Octahedral and polar phase transitions in freestanding films of SrTiO3

From extreme strain to bending, the possibilities in the manipulation of freestanding films of oxide perovskites bring a novel landscape to their properties and brings them one step closer to their application. It is therefore of great importance to fully understand the inherent properties of such films, in which dimensionality and surface effects can play a major role in defining the properties of the materials ground state. This paper reports the properties of freestanding (FS) films of the canonical oxide, SrTiO3 (STO) with thicknesses 20, 30, 40 and 80 nm.

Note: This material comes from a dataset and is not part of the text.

At the scalar-relativistic r2SCAN level, an isolated pair of neutral Ne and Tl atoms (lowest electronic state found, relative to the separate atoms) (remark: not checked against measurements; lacks spin-orbit coupling, which matters here) shows a potential energy of interaction with the atoms 1.5 Å apart of 12.38 eV, a potential energy of interaction with the atoms 1.6 Å apart of 8.198 eV, a potential energy of interaction with the atoms 1.8 Å apart of 3.663 eV, a potential energy of interaction with the atoms 2 Å apart of 1.654 eV, a potential energy of interaction with the atoms 2.2 Å apart of 0.737 eV and a potential energy of interaction with the atoms 2.4 Å apart of 0.314 eV. At the vdW-DF2 level, ClF3 adsorbed on the clean Mo(110) surface (coverage 0.89 per nm², reacted: split into Cl (on Mo) and 3 × F (on Mo), 3 Cl-F bonds opened) shows a min. d(Cl–Mo), adsorbate Cl to surface Mo of 2.58 angstrom. At the hybrid DFT (HSE06) level, an O(i)-C(i) pair in 4H-SiC (P63mc) (4H polytype, charge +1, spin 1/2, about Cs symmetry, nucleus: Si with 4 C at 1.86 to 1.88 Å, 2.76 Å from the atom with the most spin, mean of 2 alike) (remark: the isotropic part lacks core polarization) shows an eigenvalue of A(²⁹Si) closest to zero of -86.2 MHz, an intermediate-magnitude principal value of the ²⁹Si hyperfine tensor of -86.8 MHz and a ²⁹Si HF tensor principal value A_ii (largest in magnitude) of -106 MHz. According to optB88-vdW//rev-vdW-DF2, the dissociation of adsorbed CH3CH into adsorbed CH2CH and H on Ru(10-11) (remark: not checked against measurements) has a ΔE_rxn (species adsorbed separately) of -0.19 eV. According to hybrid DFT (HSE06), a W(110)/a-HfO2/W(110) stack (interface no. 2) (remark: one small model of the interface; this method failed its lab check) has a SBH for electrons at the metal/oxide contact of 1.48 eV. At the harmonic transition-state theory on RPBE//rev-vdW-DF2 level, CoH(PF3)4* dissociation to Co(PF3)4* + H* on the CoSi(100) surface exposing both Co and Si (remark: no saddle was found on the path; the reactant is unbound in this method, so this means little) shows a log10(k_f/s⁻¹) at 200 °C of 10.2, a log10(k_f/s⁻¹) at 300 °C of 10.8 and a log10(k_f/s⁻¹) at 400 °C of 11.3. According to DFT-LDA, ZrO2 (polar orthorhombic Pca2₁) doped with Sc on 6.25% of the cation sublattice and charge-balanced by vacancies on 1.56% of O sites ((111) epitaxial film, -2% biaxial strain, alloy modeled by one Zr30Sc2O63 SQS, polarization reversal of 32 formula units along the lowest path found without constraints) (remark: not checked against measurements; its saddle is one of uniform reversal) has a ferroelectric switching energy barrier of 12.3 meV per formula unit. At the RPBE//r2SCAN+rVV10 level, the reaction Cd(CH3)* + F* → Cd vacancy + CdF(CH3)(g) at a top Cd atom (originally bonded to 7 F) on CdF2(111) (1.50 nm² cell) (remark: not checked against measurements; a state may be metastable) shows an energy change on desorption of the etch product of 0.82 eV. According to B2GP-PLYP-D3(BJ)//ωB97X-D3(BJ), the gas-phase dissociative ionization e⁻ + GeMe2(tBu) → GeMe(tBu)⁺ + CH3 + 2 e⁻ (remark: not checked against measurements) has a thermochemical threshold E_th(0 K) of 9.48 eV. According to DFT (r2SCAN), an In atom (bonded to 6 O; 3.39 Å from the defect) at interstitial H (charge -1; as a hydroxyl; nearest metals In at 2.5 Å, Zn at 2.6 Å, In at 2.6 Å, Ga at 2.8 Å and Zn at 2.8 Å) in a-InGaZnO4 model prepared by cooling at 3 K/ps (remark: not checked against measurements; a learned potential made the glass; it may ionize in a larger cell; metals trap two of the electrons, and in HSE06 such forms are almost never as stable as charge +1; without the cell's charged background, about 0.2 eV higher per unit of positive charge; with the core hole its sign may differ) has an In 1s binding energy shift without final-state effects, relative to the In average in the defect-free film of 0.02 eV and an In 1s binding energy shift without final-state effects, relative to the same atom in the absence of the defect of -0.36 eV. At the transition-state theory on HSE06-D3(BJ)//r2SCAN+rVV10 level, the reaction HexSH → C6H13S* + H* (by S-H scission, opening one of the surface's Si-N bonds; HexSH = hexanethiol) on NH2/NH-terminated amorphous Si3N4 (4.3 NH2/nm², 4.3 NH/nm²) (1.16 nm² supercell, gas pressure 10 Pa) (remark: r2SCAN+rVV10 missed its lab check on sticking probabilities; its edge-sharing tetrahedra may be unusually reactive; one patch of a glass that a learned potential made; the product can fall back, so it assumes a further step that takes 1 s; the slab has a lower form; with estimated vibrations) shows a base-10 logarithm of the per-site net rate in s⁻¹ at 150 °C, assuming no competing reactions of -4.5, a base-10 logarithm of the per-site net rate in s⁻¹ at 250 °C, assuming no competing reactions of -6.6, a base-10 logarithm of the per-site net rate in s⁻¹ at 350 °C, assuming no competing reactions of -8.0 and a base-10 logarithm of the per-site net rate in s⁻¹ at 450 °C, assuming no competing reactions of -9.0. According to r2SCAN+rVV10, Pt(MeCp)Me3 adsorbed on bare CoSi2(111), ending in a Si-Co-Si trilayer (coverage 0.91 × 10¹⁴ cm⁻², molecular state) has an adsorption-induced deformation energy of the surface of 0.06 eV, an E_def(adsorbate) of 0.35 eV, a ΔE_int of the deformed adsorbate and slab of -1.27 eV and a nonlocal dispersion contribution to the adsorption energy of -0.55 eV. According to ωB97M-V//ωB97X-D3(BJ), ion-pair production in the gas phase (e + NbCl4(NCO) → NbCl4⁺ + NCO⁻ + e) (remark: not checked against measurements) has a thermochemical threshold E_th(0 K) of 7.41 eV. According to r2SCAN+rVV10, the etch step (*O)3SiH + HF(g) + HF(g) → (*O)2SiHF + *OH + HF(g) (HF breaking the Si-O back bond, with a second HF as the proton's relay) on α-cristobalite SiO2(101) with 4.9 Si-H per nm² (1.63 nm² slab model) (remark: charges from the smooth valence density) has a net atomic charge of the reacting Si in the TS from Bader analysis of 3.10 e and a net atomic charge of the reacting O in the TS from Bader analysis of -1.56 e. At the transition-state theory on HSE06-D3(BJ)//r2SCAN+rVV10 level, the reaction [C6H6N]* + Hf(MeCp)2Me(OMe) → Me* + [C6H6N]Hf(MeCp)2(OMe) (Hf(MeCp)2Me(OMe) = methoxo(methyl)bis(methylcyclopentadienyl)hafnium) at a full inhibitor layer of aniline (bound by aniline + OH* → C6H6N* + H2O; 4.2 per nm²) on non-crystalline HfO2 with 6.7 surface OH groups per square nanometer (1.19 nm² supercell, gas pressure 10 Pa) (remark: not checked against measurements; a higher saddle may lie on the way; from a constrained structure, not a true saddle; one patch of a glass that a learned potential made; with estimated vibrations) shows a base-10 logarithm of the per-site net rate in s⁻¹ at 150 °C, assuming no competing reactions of -26.1, a base-10 logarithm of the per-site net rate in s⁻¹ at 250 °C, assuming no competing reactions of -21.9 and a base-10 logarithm of the per-site net rate in s⁻¹ at 350 °C, assuming no competing reactions of -19.1. At the r2SCAN+rVV10//rev-vdW-DF2 level, SiHI2* on Si-terminated t-MoSi2(112) (remark: the same calculation in rev-vdW-DF2 missed its lab check; some starts fell apart, so it may be short-lived) shows an E_f [HI(g)/SiH4(g)/H2(g) reference] of -2.79 eV.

We show that the relaxed ultrathin STO FS films become polar at temperatures as high as 85 K, in contrast to the quantum paraelectric behavior of bulk. Our findings are based on the softening of the ferroelectric mode towards the ferroelectric transition temperature Tc and its consecutive hardening below Tc with further decreasing temperature, probed with THz time domain spectroscopy in transmission mode. We find almost no thickness dependence in Tc. Moreover, we characterize the antiferrodistortive (AFD) phase transition in STO FS by X-ray diffraction (XRD) probing superlattice reflections characteristic for the rotation of the TiO6 octahedra. Our results point to a higher phase transition temperature in comparison to bulk STO, as well as an unbalanced domain population favoring the rotation axis to be in plane. X-ray linear dichroism results further show a preferential Ti xz/yz orbital occupancy at the surface, but with a complete degeneracy in the t2g states in the inner part of the film indicating that the AFD distortion does not strongly affect the t2g splitting. These findings demonstrate that STO FS films have clearly different properties than bulk.